Exercise aim: Only the lines from the top of the following listing through the line with "S 3.672 5.697 6.54" belong in your answer, exactly as written.

Records shown:
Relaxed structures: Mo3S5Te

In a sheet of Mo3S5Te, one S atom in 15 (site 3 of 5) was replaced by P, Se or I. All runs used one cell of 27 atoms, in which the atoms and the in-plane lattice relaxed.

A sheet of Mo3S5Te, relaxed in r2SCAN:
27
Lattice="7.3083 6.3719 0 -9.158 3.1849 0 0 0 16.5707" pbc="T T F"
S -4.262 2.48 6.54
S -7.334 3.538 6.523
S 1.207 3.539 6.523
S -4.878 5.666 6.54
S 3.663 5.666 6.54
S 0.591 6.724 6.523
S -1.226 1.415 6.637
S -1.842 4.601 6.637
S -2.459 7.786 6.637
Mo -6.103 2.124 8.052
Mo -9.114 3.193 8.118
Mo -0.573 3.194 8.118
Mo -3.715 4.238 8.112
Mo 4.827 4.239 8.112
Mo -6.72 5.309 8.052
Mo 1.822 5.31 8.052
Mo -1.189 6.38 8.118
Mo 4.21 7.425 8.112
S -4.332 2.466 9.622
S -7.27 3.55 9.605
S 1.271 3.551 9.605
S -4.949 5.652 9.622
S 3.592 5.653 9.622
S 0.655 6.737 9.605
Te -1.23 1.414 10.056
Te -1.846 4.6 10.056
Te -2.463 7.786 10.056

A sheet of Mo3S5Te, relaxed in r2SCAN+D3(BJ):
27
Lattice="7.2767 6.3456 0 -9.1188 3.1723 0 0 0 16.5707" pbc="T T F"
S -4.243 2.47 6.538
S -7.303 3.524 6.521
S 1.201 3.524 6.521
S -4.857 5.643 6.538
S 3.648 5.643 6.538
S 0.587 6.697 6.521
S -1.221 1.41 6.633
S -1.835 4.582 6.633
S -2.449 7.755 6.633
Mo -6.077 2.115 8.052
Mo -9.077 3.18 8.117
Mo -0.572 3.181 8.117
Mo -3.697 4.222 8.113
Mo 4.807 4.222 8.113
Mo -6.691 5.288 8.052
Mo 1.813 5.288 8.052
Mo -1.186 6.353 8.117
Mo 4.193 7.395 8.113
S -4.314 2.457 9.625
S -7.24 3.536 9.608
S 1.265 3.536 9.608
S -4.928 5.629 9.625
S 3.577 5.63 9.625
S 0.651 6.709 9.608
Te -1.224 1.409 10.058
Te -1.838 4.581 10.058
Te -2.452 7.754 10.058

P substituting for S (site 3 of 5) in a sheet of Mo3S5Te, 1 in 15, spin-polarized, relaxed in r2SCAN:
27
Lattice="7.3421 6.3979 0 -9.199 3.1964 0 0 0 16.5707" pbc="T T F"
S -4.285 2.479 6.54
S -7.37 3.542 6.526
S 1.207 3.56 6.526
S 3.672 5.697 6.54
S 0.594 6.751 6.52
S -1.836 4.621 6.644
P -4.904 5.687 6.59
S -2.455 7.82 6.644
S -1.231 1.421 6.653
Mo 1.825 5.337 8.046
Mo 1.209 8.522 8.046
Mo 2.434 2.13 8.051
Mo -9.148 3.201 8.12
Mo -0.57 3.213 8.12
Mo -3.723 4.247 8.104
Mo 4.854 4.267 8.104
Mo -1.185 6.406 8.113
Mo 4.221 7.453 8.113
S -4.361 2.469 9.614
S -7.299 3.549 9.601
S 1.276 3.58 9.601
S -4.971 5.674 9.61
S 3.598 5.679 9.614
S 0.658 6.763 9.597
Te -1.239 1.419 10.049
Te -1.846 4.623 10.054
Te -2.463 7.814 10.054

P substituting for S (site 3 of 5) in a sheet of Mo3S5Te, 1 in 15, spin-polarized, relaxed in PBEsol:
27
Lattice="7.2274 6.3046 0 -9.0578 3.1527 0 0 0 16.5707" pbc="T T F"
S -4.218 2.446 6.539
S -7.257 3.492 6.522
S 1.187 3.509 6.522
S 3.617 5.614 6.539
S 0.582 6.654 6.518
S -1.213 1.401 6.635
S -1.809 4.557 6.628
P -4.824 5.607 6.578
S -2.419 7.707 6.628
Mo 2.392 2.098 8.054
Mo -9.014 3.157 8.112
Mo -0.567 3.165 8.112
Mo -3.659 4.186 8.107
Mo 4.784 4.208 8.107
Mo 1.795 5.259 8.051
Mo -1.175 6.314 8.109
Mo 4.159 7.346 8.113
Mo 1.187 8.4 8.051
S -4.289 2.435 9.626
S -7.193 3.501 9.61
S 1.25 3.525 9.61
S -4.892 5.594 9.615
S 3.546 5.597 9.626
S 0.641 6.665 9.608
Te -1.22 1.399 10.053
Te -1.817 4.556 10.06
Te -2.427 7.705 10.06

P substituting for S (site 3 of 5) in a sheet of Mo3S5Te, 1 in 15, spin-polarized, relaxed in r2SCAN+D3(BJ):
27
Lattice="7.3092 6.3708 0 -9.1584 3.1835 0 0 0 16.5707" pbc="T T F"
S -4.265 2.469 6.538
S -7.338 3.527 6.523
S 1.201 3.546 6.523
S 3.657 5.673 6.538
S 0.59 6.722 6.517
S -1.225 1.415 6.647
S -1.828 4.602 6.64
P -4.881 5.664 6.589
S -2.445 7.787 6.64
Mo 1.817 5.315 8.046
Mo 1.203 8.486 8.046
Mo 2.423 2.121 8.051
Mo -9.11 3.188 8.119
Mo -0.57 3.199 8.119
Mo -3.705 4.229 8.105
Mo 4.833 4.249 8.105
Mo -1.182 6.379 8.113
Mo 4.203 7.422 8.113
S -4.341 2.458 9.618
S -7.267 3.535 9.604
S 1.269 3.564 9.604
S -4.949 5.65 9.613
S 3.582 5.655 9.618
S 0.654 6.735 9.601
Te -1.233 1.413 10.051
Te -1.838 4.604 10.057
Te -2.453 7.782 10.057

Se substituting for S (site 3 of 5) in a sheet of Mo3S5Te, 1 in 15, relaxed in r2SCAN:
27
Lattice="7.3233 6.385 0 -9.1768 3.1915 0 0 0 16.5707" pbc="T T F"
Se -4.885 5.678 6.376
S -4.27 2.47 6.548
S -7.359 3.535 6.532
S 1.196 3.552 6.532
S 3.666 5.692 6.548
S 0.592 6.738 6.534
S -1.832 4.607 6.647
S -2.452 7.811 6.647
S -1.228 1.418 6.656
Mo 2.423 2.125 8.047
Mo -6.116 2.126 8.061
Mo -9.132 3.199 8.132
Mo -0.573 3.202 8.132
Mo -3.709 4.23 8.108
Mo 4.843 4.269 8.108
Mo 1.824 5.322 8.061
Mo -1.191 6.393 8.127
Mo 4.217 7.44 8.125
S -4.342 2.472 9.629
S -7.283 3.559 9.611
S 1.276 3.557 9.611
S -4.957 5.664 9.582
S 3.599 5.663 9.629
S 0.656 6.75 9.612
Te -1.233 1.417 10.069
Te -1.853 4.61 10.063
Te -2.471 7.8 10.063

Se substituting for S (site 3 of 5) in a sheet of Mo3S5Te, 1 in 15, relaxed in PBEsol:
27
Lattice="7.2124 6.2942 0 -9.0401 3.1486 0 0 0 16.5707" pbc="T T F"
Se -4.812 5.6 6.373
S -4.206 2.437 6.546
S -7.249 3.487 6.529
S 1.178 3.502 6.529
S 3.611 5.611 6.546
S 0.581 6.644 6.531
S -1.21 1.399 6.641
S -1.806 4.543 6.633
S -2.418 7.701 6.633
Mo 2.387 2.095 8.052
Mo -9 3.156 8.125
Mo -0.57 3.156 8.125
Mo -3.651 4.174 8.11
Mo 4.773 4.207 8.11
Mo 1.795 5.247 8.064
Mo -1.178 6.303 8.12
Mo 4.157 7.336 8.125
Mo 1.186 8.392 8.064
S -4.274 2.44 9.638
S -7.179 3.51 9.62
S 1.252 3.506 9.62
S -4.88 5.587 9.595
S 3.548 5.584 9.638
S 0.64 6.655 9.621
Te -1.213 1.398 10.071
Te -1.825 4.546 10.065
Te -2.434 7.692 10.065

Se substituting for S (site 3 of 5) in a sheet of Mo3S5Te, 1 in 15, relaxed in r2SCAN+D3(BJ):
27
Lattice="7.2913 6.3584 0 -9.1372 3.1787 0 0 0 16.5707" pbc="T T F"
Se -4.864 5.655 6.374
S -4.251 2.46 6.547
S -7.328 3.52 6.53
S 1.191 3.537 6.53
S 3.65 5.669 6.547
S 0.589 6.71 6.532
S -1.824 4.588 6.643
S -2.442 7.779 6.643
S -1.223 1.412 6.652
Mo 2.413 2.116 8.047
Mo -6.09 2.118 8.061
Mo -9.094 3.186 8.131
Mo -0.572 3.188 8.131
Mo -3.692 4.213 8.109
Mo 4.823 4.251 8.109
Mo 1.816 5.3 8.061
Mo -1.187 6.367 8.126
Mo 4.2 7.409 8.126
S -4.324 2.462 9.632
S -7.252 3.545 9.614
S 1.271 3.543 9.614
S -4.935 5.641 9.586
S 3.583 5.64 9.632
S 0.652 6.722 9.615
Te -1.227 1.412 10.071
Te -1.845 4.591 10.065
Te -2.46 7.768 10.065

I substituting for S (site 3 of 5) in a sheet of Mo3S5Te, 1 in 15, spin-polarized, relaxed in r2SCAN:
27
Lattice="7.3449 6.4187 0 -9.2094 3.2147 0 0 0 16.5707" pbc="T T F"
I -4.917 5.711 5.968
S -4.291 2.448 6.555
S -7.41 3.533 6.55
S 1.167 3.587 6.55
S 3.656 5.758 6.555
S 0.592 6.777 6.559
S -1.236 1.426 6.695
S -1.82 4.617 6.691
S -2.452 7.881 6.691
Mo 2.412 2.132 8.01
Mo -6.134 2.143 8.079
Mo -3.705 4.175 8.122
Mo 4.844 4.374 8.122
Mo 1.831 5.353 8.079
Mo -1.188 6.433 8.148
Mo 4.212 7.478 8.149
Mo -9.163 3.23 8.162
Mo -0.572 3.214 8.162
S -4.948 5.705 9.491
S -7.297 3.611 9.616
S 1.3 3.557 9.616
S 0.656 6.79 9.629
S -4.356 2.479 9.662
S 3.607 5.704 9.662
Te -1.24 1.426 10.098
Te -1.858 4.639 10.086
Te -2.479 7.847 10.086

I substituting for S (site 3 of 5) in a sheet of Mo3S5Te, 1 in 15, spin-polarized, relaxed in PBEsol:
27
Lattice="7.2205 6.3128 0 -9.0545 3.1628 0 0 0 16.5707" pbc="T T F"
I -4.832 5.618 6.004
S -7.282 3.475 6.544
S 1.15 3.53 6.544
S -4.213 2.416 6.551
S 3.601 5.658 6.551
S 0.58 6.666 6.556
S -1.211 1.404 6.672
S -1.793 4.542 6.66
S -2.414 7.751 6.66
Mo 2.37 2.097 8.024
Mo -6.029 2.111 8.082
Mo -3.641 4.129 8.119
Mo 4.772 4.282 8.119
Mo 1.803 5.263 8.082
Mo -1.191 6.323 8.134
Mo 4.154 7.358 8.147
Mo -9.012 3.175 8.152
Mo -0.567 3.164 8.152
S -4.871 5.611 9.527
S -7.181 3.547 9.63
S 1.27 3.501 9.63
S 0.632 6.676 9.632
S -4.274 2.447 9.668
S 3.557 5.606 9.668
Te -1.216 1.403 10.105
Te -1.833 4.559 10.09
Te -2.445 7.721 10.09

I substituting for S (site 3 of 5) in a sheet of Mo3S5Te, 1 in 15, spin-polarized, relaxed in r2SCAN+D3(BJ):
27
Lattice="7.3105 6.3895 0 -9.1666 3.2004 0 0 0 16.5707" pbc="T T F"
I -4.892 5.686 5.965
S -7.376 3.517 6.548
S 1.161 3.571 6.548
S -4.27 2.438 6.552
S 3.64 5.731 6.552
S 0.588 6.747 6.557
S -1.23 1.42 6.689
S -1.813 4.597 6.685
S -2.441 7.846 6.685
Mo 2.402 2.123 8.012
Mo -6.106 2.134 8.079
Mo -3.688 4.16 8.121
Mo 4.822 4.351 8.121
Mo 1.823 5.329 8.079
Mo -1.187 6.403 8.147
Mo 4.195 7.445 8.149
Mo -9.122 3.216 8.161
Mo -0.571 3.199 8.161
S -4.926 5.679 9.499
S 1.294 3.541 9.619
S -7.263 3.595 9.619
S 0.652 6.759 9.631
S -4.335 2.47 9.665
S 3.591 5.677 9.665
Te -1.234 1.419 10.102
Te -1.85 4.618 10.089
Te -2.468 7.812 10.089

Task output:
Relaxed structures: Mo3S5Te

In a sheet of Mo3S5Te, one S atom in 15 (site 3 of 5) was replaced by P, Se or I. All runs used one cell of 27 atoms, in which the atoms and the in-plane lattice relaxed.

A sheet of Mo3S5Te, relaxed in r2SCAN:
27
Lattice="7.3083 6.3719 0 -9.158 3.1849 0 0 0 16.5707" pbc="T T F"
S -4.262 2.48 6.54
S -7.334 3.538 6.523
S 1.207 3.539 6.523
S -4.878 5.666 6.54
S 3.663 5.666 6.54
S 0.591 6.724 6.523
S -1.226 1.415 6.637
S -1.842 4.601 6.637
S -2.459 7.786 6.637
Mo -6.103 2.124 8.052
Mo -9.114 3.193 8.118
Mo -0.573 3.194 8.118
Mo -3.715 4.238 8.112
Mo 4.827 4.239 8.112
Mo -6.72 5.309 8.052
Mo 1.822 5.31 8.052
Mo -1.189 6.38 8.118
Mo 4.21 7.425 8.112
S -4.332 2.466 9.622
S -7.27 3.55 9.605
S 1.271 3.551 9.605
S -4.949 5.652 9.622
S 3.592 5.653 9.622
S 0.655 6.737 9.605
Te -1.23 1.414 10.056
Te -1.846 4.6 10.056
Te -2.463 7.786 10.056

A sheet of Mo3S5Te, relaxed in r2SCAN+D3(BJ):
27
Lattice="7.2767 6.3456 0 -9.1188 3.1723 0 0 0 16.5707" pbc="T T F"
S -4.243 2.47 6.538
S -7.303 3.524 6.521
S 1.201 3.524 6.521
S -4.857 5.643 6.538
S 3.648 5.643 6.538
S 0.587 6.697 6.521
S -1.221 1.41 6.633
S -1.835 4.582 6.633
S -2.449 7.755 6.633
Mo -6.077 2.115 8.052
Mo -9.077 3.18 8.117
Mo -0.572 3.181 8.117
Mo -3.697 4.222 8.113
Mo 4.807 4.222 8.113
Mo -6.691 5.288 8.052
Mo 1.813 5.288 8.052
Mo -1.186 6.353 8.117
Mo 4.193 7.395 8.113
S -4.314 2.457 9.625
S -7.24 3.536 9.608
S 1.265 3.536 9.608
S -4.928 5.629 9.625
S 3.577 5.63 9.625
S 0.651 6.709 9.608
Te -1.224 1.409 10.058
Te -1.838 4.581 10.058
Te -2.452 7.754 10.058

P substituting for S (site 3 of 5) in a sheet of Mo3S5Te, 1 in 15, spin-polarized, relaxed in r2SCAN:
27
Lattice="7.3421 6.3979 0 -9.199 3.1964 0 0 0 16.5707" pbc="T T F"
S -4.285 2.479 6.54
S -7.37 3.542 6.526
S 1.207 3.56 6.526
S 3.672 5.697 6.54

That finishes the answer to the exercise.